On the top left of Monday’s Washington Post came an eye-opening report acknowledging the continuing series of scientific problems from the United Nations in its dire forecasts about the impending doom of global warming. The headline was "Missteps weigh on agenda for climate."
Reporters Juliet Eilperin and David Fahrenthold suggested a "scientific consensus" remains about drastic human-caused global warming, but sloppy work and overstatement can "give doubters an opening." (It sounds a little like the way reporters started blaming Bill Clinton for feeding the haters.) The story began:
With its 2007 report declaring that the "warming of the climate system is unequivocal," the U.N. Intergovernmental Panel on Climate Change won a Nobel Prize -- and a new degree of public trust in the controversial science of global warming.
But recent revelations about flaws in that seminal report, ranging from typos in key dates to sloppy sourcing, are undermining confidence not only in the panel's work but also in projections about climate change. Scientists who have pointed out problems in the report say the panel's methods and mistakes -- including admitting Saturday that it had overstated how much of the Netherlands was below sea level -- give doubters an opening.
The Post should be credited for putting this controversy at the top of Page One, and not for the first time (see December 5). The story raises serious questions about the science being peddled to the public, which is what skeptical journalists should do.

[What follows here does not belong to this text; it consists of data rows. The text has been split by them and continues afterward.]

DFT results

Compound, Space group, Case, Functional, Remark, Cleavage energy [J m⁻²]
Hf3S4Se2, P31m, "2D form, 3-layer slab", r²SCAN+D3(BJ), -, 0.3
HfZr3Se8, R-3m, "sheet, 3 layers", rVV10, -, 0.4
zinc rhenium oxide (ZnRe2O8), P-3m1, "2D form, 2-layer slab", rev-vdW-DF2, -, 0.3
sodium palladium chloride (Na2PdCl6), R-3, "2D form, 4-layer slab", SevenNet-0+D3(BJ) (machine-learned potential), -, 0.3
MoSSe, R3m, "sheet, 2 layers", optB88-vdW, -, 0.4
WSTe, Pm, "sheet, 2 layers", HSE06+D3, -, 0.4
ZrSSe, P2/m, "2D form, 3-layer slab", r²SCAN+D3(BJ), -, 0.4
Bi2O2BrI, P4mm, "2D form, 2-layer slab", rVV10, -, 0.4
Sn2PtS5Se, Cm, "sheet, 2 layers", PET-MAD-S 1.6+D3(BJ) (machine-learned potential), -, 0.4
Ge2SbSe3, P21/m, "sheet, 2 layers", rVV10, -, 0.5
ordered PtS1.5Se0.5, Cm, "2D form, 2-layer slab", r²SCAN+D3(BJ), -, 0.5
Ni5SiSe2, I4/mmm, "2D form, 1-layer", r²SCAN+D3(BJ), -, 0.6
HfZr3S8, P2/m, "sheet, 2 layers", r²SCAN+D3(BJ), -, 0.4
titanium cobalt selenide (TiCo2Se3), P21/m, "2D form, 1-layer", r²SCAN+rVV10, -, 0.3
NaOsOCl4, C2/m, "2D form, 1-layer", rev-vdW-DF2, doubtful, 0.2
InGa5Te4S2, Cm, "2D form, 1-layer", rVV10, -, 0.3
BaSbSe2F, P21/c, "2D form, 2-layer slab", rVV10, -, 0.5
alpha-SnO, -, "2D form, 3-layer slab", rev-vdW-DF2, -, 0.4
Ge3S2I2, C2/m, "2D form, 2-layer slab", rVV10, -, 0.4
Sn2Ge2S3Se5, Pm, "2D form, 3-layer slab", PET-MAD-S 1.6+D3(BJ) (machine-learned potential), -, 0.3
HfTeSe4, C2/m, "2D form, 2-layer slab", PET-OMat-S+D3(BJ) (machine-learned potential), -, 0.4
MoSeTe, Imm2, "sheet, 2 layers", r²SCAN+rVV10, -, 0.4
GeP, R-3m, "2D form, 3-layer slab", rVV10, -, 0.4
ordered MoS1.5Se0.5, Pmc21, "2D form, 4-layer slab", HSE06+D3, -, 0.4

Crystal	Symmetry	Case	Method	Remark	Result
CoSi	P213	free-standing 0.55 nm diameter [110] nanowire, 14 atoms per repeat, as Co7Si7, 300 K, current along the wire	RPBE on rescaled r2SCAN geometries	not checked against measurements; partly reconstructed from the ideal cut	ballistic conductance (Fermi level shifted by -0.2 eV) 1.50 G₀; ballistic conductance (Fermi level shifted by -0.1 eV) 1.41 G₀; ballistic conductance (Fermi level shifted by +0.1 eV) 0.970 G₀; ballistic conductance (Fermi level shifted by +0.2 eV) 0.508 G₀
amorphous In-Ga-O with In:Ga = 1:5	-	Ga atom (bonded to 5 O; 2.55 Å from the defect) at interstitial H (charge +1; as a hydroxyl; nearest metals Ga at 2.3 Å, Ga at 2.6 Å, Ga at 2.6 Å, Ga at 2.7 Å and Ga at 2.9 Å)	LAK on r2SCAN geometries	such values missed their lab check; a learned potential made the glass; the sign means little, as η is near 1	quadrupole coupling C_Q of ⁷¹Ga 11.4 MHz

O4 Si1 Zr1 (I4_1/amd, No. 141) | r2SCAN meta-GGA | atomic volume: 10.9 Å³ per atom [experiment: volume 10.94 Å³/atom (diffraction)]
Cd1 Li6 S4 (P-42m, No. 111) | r²SCANh | atomic volume: 17.4 Å³ per atom
F4 Fe1 (Fdd2, No. 43) | r²SCAN+U | atomic volume: 12.0 Å³ per atom
Co2 Nb1 Si2 V1 (Pmn2_1, No. 31) | DFT (PBEsol) | atomic volume: 12.4 Å³ per atom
Computed values

r²SCAN run on Sn6Co3NiTe6 (space group R-3) finished: maximum on-site magnetic moment = 0.73 Bohr magnetons, spontaneous magnetization = 0.03 T, abs(P(E_F)) = 99 %, energy advantage of parallel spin alignment over the best alternative arrangement = 19 meV per magnetic atom
r2SCAN+U run on IrTi3O8 (space group P-421m) finished: maximum on-site magnetic moment = 0.42 Bohr magnetons
r2SCAN+U run on NiAl4GeO9 (space group P-1) finished: maximum on-site magnetic moment = 1.67 Bohr magnetons, spontaneous magnetization = 0.00 T, energy advantage of parallel spin alignment over the best alternative arrangement = -1 meV per magnetic atom
HSE06 run on RhCu2SiS4 (space group I-42m) finished: maximum on-site magnetic moment = 1.68 Bohr magnetons, spontaneous magnetization = 0.00 T, energy advantage of parallel spin alignment over the best alternative arrangement = -75 meV per magnetic atom
HSE06 run on AlGaGd2O6 (space group P21/c) finished: maximum on-site magnetic moment = 6.87 Bohr magnetons, spontaneous magnetization = 0.00 T, energy advantage of parallel spin alignment over the best alternative arrangement = -1 meV per magnetic atom
r2SCAN+U run on FeSrSi4O10 (space group P4/ncc) (remark: the magnetic order is undecided) finished: maximum on-site magnetic moment = 3.45 Bohr magnetons, spontaneous magnetization = 0.21 T, energy advantage of parallel spin alignment over the best alternative arrangement = 0.0 meV per magnetic atom
r²SCAN run on SnPdTh (space group Pnma) (remark: the magnetic order is undecided) finished: maximum on-site magnetic moment = 0.07 Bohr magnetons, spontaneous magnetization = 0.03 T, abs(P(E_F)) = 41 %
r²SCAN run on FeMn2 (space group I4/mmm) finished: maximum on-site magnetic moment = 3.52 Bohr magnetons, spontaneous magnetization = 0.00 T, abs(P(E_F)) = 0.00 %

Eilperin and Fahrenthold referred to the Massive Consensus as a shield to balance out the eroding credibility of some UN claims:
There is still a scientific consensus that humans are causing climate change. But in the past year, a cache of stolen e-mails, revealing that prominent climate scientists sought to prevent the publication of works by their detractors, has sullied their image as impartial academics. The errors in the U.N. report -- a document intended to be the last nail in the coffin of climate doubt -- are a serious problem that could end up forcing environmentalists to focus more on the old question of proving that climate change is a threat, instead of the new question of how to stop it.

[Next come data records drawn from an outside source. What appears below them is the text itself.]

## threefold-coordinated (sp²) amorphous BN, one Ar atom, one amorphous cell, at its B9N9 ring bottleneck, nearest atom 2.13 Å from the center in the gas-free matrix, minimum penetrant–matrix distance Ar–N 2.53 Å
rev-vdW-DF2 on r²SCAN+rVV10 geometries results
remark: not checked against measurements; the glass is a bond-switching model; bonds of the glass change
permeation energy barrier ΔE_perm (top of the easiest pathway through the glass, with the free gas as zero): 1.52 eV

## amorphous multicomponent oxide with In, Ga and Zn cations in a mole ratio of 5:1:6, O atom (bonded to 4 Zn; 3.45 Å from the defect) at interstitial H (charge -1; as a hydroxyl; nearest metals Zn at 2.3 Å, In at 2.6 Å, In at 2.8 Å, Zn at 2.9 Å and In at 2.9 Å)
r2SCAN results
remark: not checked against measurements; a learned potential made the glass; it may ionize in a larger cell; metals trap two of the electrons, and in HSE06 such forms are almost never as stable as charge +1; without the cell's charged background, about 0.2 eV higher per unit of positive charge; with the core hole its sign may differ
O 1s binding energy shift without final-state effects, relative to the O average in the defect-free film: 0.08 eV
change in the atom's initial-state O 1s binding energy on introducing the defect: -0.01 eV

## WCl6 adsorbate on non-crystalline HfO2 with an areal density of 6.7 OH groups per nm², coverage 0.84 per nm², reacted: split into WCl5 (on Hf and O) and Cl (on Hf), 1 W-Cl bond opened
rev-vdW-DF2//r²SCAN+rVV10 results
remark: not checked against measurements; one small patch, and a learned potential made the glass; other products may be lower
reactive adsorption energy relative to the gas-phase molecule (negative = exothermic): -2.44 eV

## amorphous multicomponent oxide with In, Ga and Zn cations in a mole ratio of 4:1:1, O atom (bonded to 2 In, 1 Ga and 1 Zn; 3.04 Å from the defect) at an O vacancy holding two H (charge +2; as one H on metal and a hydroxyl; the missing O was bonded to 2 In, 1 Ga and 1 Zn; nearest metals In at 1.6 Å, Ga at 2.4 Å, In at 2.5 Å, Zn at 2.8 Å and In at 3.7 Å)
HSE06 on r²SCAN geometries results
remark: such values missed their lab check; a learned potential made the glass; the sign means little, as η is near 1
¹⁷O C_Q: 2.07 MHz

1. Sc$_{2}$In$_{2}$Al$_{3}$N$_{7}$ in R3m: r²SCAN formation enthalpy -1.13 eV per atom
2. rock-salt magnesium monoxide: r²SCAN volume 9.2 Å^3/atom; vs observed: volume 9.35 Å³/atom (300 K, diffraction)
3. BiSbSeTe2 in Cm, (010) surface, 6.4 Å film: GGA-PBE average nearest-neighbor distance 2.819 Å, slab thickness between the outermost nuclei 6.945 Å, closest atom–atom distance 2.591 Å
4. TaTiC2 in P4/mmm, (110) surface, 6.6 Å film: GGA-PBEsol γ$_{surf}$ 1.79 J/m^2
## monoclinic ReMnBr2Cl4 (C2, No. 5)
r²SCAN with spin-orbit coupling in second variation results
orbital moment of the most magnetic atom in r2SCAN: 0.001 μB

## orthorhombic PdMgCsF5 (Cmcm, No. 63)
r²SCAN+rVV10 results
volume: 14.4 Å³/atom

## orthorhombic HgPdC2N2 (Imm2, No. 44)
r²SCAN+rVV10 results
net moment: 0.00 μB/atom

## monoclinic TiCuTlF7 (P21, No. 4)
r²SCAN+U results
density: 5.31 g/cm³
energy above competing phases: 29 meV/atom

## monoclinic CuBaTe2 (P21/c, No. 14)
r²SCAN results
density: 6.23 g/cm³
energy above competing phases: 88 meV/atom
cohesive energy: 3.63 eV/atom
states at Fermi level: 0.09 per eV per atom

## hexagonal Al3Hf4 (P6/mmm, No. 191)
PBE results
density: 9.77 g/cm³
energy above competing phases: -36 meV/atom
cohesive energy: 5.52 eV/atom
states at Fermi level: 0.38 per eV per atom
experiment: density = 9.844 g/cm³ (X-ray)

## trigonal MoFeCl6 (P-31c, No. 163)
r²SCAN+U+rVV10 results
volume: 23.8 Å³/atom

## orthorhombic AuBr (Cmcm, No. 63), gap: HSE06, wavelength: 589, thickness: 500
r²SCAN+D4 with independent particles and HSE06's gap, where absorption reaches 1 per μm results
remark: by direct transitions alone, 0.65 eV above the indirect gap
photon energy at which absorption reaches 1 per μm: 3.33 eV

The Post account failed to note the BBC’s new interview with climate scientist/activist Phil "Hide the Decline" Jones, who called his "trick" of merging tree-ring data with thermometer data was "’a convenient way of achieving something’, in this case joining the earlier valid part of the tree-ring record with the recent, more reliable instrumental record." In other words, "reliable" is defined as "whatever proves my drastic-warming thesis."
Is that the scientific method, or a political method? Are these overpanicked forecasts "missteps" -- or dishonest baiting of the public?

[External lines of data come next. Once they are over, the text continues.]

Computed values

wurtzite GaN with Ca replacing Ga at the 180° domain wall on (213̄0), stepped IDB* (a kink each 2½ cells), propagating through movement of those kinks, net defect charge -1, one defect in each 87 Å² of wall; r2SCAN+rVV10; shortest bond of Ca (at its best place at the wall): 2.20 Å; Bader charge of Ca (at its best place at the wall): 1.44 e; shortest bond of Ca (in its preferred domain): 2.22 Å; Bader charge of Ca (in its preferred domain): 1.44 e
{"formula": "monoclinic Al1 Ga4 In3 Sb8", "sg": "Pm", "xc": "PET-OMat-S (machine-learned potential)", "ΔE_f [eV atom⁻¹]": -0.1}
{"formula": "B3 AgBr", "xc": "PBEsol+D3(BJ)", "volume [Å3/atom]": 28, "observed": "AgBr (Fm-3m): volume = 24.07 Å³/atom (diffraction)"}
{"formula": "cubic Ca2 O6 Sn1 Zr1", "sg": "Fm-3m", "xc": "GGA-PBEsol", "remark": "without LO-TO splitting", "maximum zone-center phonon frequency (no LO-TO splitting) [cm⁻¹]": 866}
{"formula": "orthorhombic C1 Ge3 Si3 Sn1", "sg": "Amm2", "xc": "GGA-PBEsol", "unit-cell parameter a [Å]": 3.652, "unit-cell parameter b [Å]": 8.222, "c-axis length [Å]": 9.798, "density [g cm⁻³]": 4.886, "average distance from each atom to its closest neighbor [Å]": 2.228, "shortest Ge–neighbor distance in the first coordination shell [Å]": 2.391}
{"formula": "Pb2FeCoO6", "sg": "Fm-3m", "xc": "DFT-LDA", "volume [Å3/atom]": 11}
{"formula": "CsCl-type NiMn", "case": "+1% biaxial strain parallel to (001)", "xc": "MEAM (force field)", "remark": "without LO-TO splitting", "maximum zone-center phonon frequency (no LO-TO splitting) [cm⁻¹]": 317}
{"formula": "cubic Hf1 O6 Sr2 Ti1", "sg": "Fm-3m", "xc": "GGA-PBEsol", "ΔE_f [eV atom⁻¹]": -3.4}
{"formula": "CsCl-type RbCl", "case": "uniaxial strain ∥ [110]: +2.4%", "xc": "SevenNet-l3i5 (machine-learned potential)", "strain-induced change in total energy [meV per atom]": 0.914, "uniaxial tensile stress (negative in compression) [GPa]": 0.373}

Computed values

KNa₂UBr₆ (R3, no. 146) | r²SCAN+U | K 3p electron count per atom (filled states): 6.0 | normalized first moment of the occupied K 3p projected density of states about the VBM: -13.97 eV | U 6d electron count per atom (filled states): 1.7 | U 5f electron count per atom (filled states): 3.2 | normalized first moment of the occupied U 5f projected density of states about the VBM: -0.07 eV | Br 4p electron count per atom (filled states): 5.5
InPTe₄ (P4̄2c, no. 112) | r²SCAN+rVV10 | In 5s electron count per atom (filled states): 1.1 | normalized first moment of the occupied In 5s projected density of states about the VBM: -5.71 eV | In 5p electron count per atom (filled states): 1.8 | normalized first moment of the occupied In 5p projected density of states about the VBM: -4.70 eV | P 3p electron count per atom (filled states): 3.3 | normalized first moment of the occupied P 3p projected density of states about the VBM: -4.84 eV
NaLiTl₂F₈ (P2/m, no. 10) | DFT-r2SCAN | Tl 6s electron count per atom (filled states): 0.6 | normalized first moment of the occupied Tl 6s projected density of states about the VBM: -4.45 eV | Tl 6p electron count per atom (filled states): 0.5 | normalized first moment of the occupied Tl 6p projected density of states about the VBM: -2.42 eV | F 2p electron count per atom (filled states): 5.6 | normalized first moment of the occupied F 2p projected density of states about the VBM: -1.37 eV
TiSn₂V₂S₆ (C2/m, no. 12) | DFT-r2SCAN | V 3d-band center vs. E_F (occupied states): -1.99 eV | S 3p electron count per atom (filled states): 4.7 | S 3p-band center vs. E_F (occupied states): -3.62 eV
Cd4Be3Si3O12S (P-43n) | DFT-r2SCAN | d_NN(Be–O): 1.63 angstrom | d_NN(Si–O): 1.63 angstrom | d_NN(Cd–O): 2.21 angstrom | d_NN(Cd–S): 2.51 angstrom
Mg₃Nb₆O₁₁ (P3̄m1, no. 164) | DFT-r2SCAN | average electron effective mass: 1.40 m₀
Na3Sc3TiTe8 (R-3m) | r²SCAN+rVV10 | density of states at the Fermi energy including spin-orbit interaction: 0.10 per eV per atom
ThCu₄Al₈ (I4/mmm, no. 139) | DFT-r2SCAN | Th 6d electron count per atom (filled states): 3.4 | Th 6d-band center vs. E_F (occupied states): -3.14 eV | Th 5f electron count per atom (filled states): 0.6 | Th 5f-band center vs. E_F (occupied states): -1.68 eV | Cu 3d electron count per atom (filled states): 9.7 | Cu 3d-band center vs. E_F (occupied states): -4.27 eV
PrZn₂Al₂ (I4/mmm, no. 139) | DFT-r2SCAN | spectral reflectance R(λ) at 450 nm: 60 % | spectral reflectance R(λ) at 550 nm: 55 % | spectral reflectance R(λ) at 633 nm: 57 % | spectral reflectance R(λ) at 650 nm: 57 %
Rh₁₂Ir₃Pt (P4/mmm, no. 123) | DFT-r2SCAN | density of states at the Fermi level: 1.15 per eV per atom
TbPtP (P6̄m2, no. 187) | DFT-r2SCAN | spectral reflectance R(λ) at 450 nm: 35 % | spectral reflectance R(λ) at 550 nm: 41 % | spectral reflectance R(λ) at 633 nm: 46 % | spectral reflectance R(λ) at 650 nm: 47 %
Nb₃V (Fm3̄m, no. 225) | DFT-r2SCAN | magnetization M: 0.00 Bohr magnetons per atom
C₃₀H₁₈N₆O₄S₁₂ (P1̄, no. 2) | r²SCAN+rVV10 | N 2p electron count per atom (filled states): 3.1 | normalized first moment of the occupied N 2p projected density of states about the VBM: -6.19 eV | S 3p electron count per atom (filled states): 3.8 | normalized first moment of the occupied S 3p projected density of states about the VBM: -4.71 eV
TaPd₅Al (P4/mmm, no. 123) | DFT-r2SCAN | interband ε_2 averaged over 800–2500 nm: 21
MgV₅O₁₀ (P1, no. 1) | r²SCAN+U | ⟨q_Bader⟩(Mg): 1.75 e | ⟨q_Bader⟩(V): 2.10 e | ⟨q_Bader⟩(O): -1.23 e
Sc4SnCSb (Cmcm) | DFT-r2SCAN | unscreened Drude plasma frequency ħω_p: 2.16 eV | minimum unscreened plasma energy over polarizations: 2.08 eV | energy of the lowest plasmon mode: 15.19 eV | α_s (opaque sample): 56 % | T_vis of a 10 nm film: 30 % | hyperbolic window width: 0.00 eV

The Post noted Sens. James Inhofe and John Barrasso called for an independent probe into the the UN Intergovernmental Panel on Climate Change, since it influences our own government’s regulation policies. "On Friday, a coalition of conservative groups filed a petition to overturn the EPA's finding on the same grounds," they added.
But when they quote a spokesman for the Union of Concerned Scientists, there was no "liberal" label. At least the UCS man was pressed to note sloppy UN work. The Post duo also played the conservatives-versus-advocates imbalance as they explained that a "link to an advocacy group instead of a peer-reviewed paper infuriated conservatives."
If nothing else, the Post duo should have used a liberal label for former Sen. Tim Wirth, who was very ideological in his remarks:
U.N. Foundation President Timothy E. Wirth, whose nonprofit group has highlighted the work of the IPCC, said that the pirated e-mails gave "an opening" to attack climate science and that the scientific work "has to be defended just like evolution has to be defended."
It's too bad the IPCC is making monkeys out of the eco-panic lobby, and it's sad for them that the public is evolving away from their "consensus."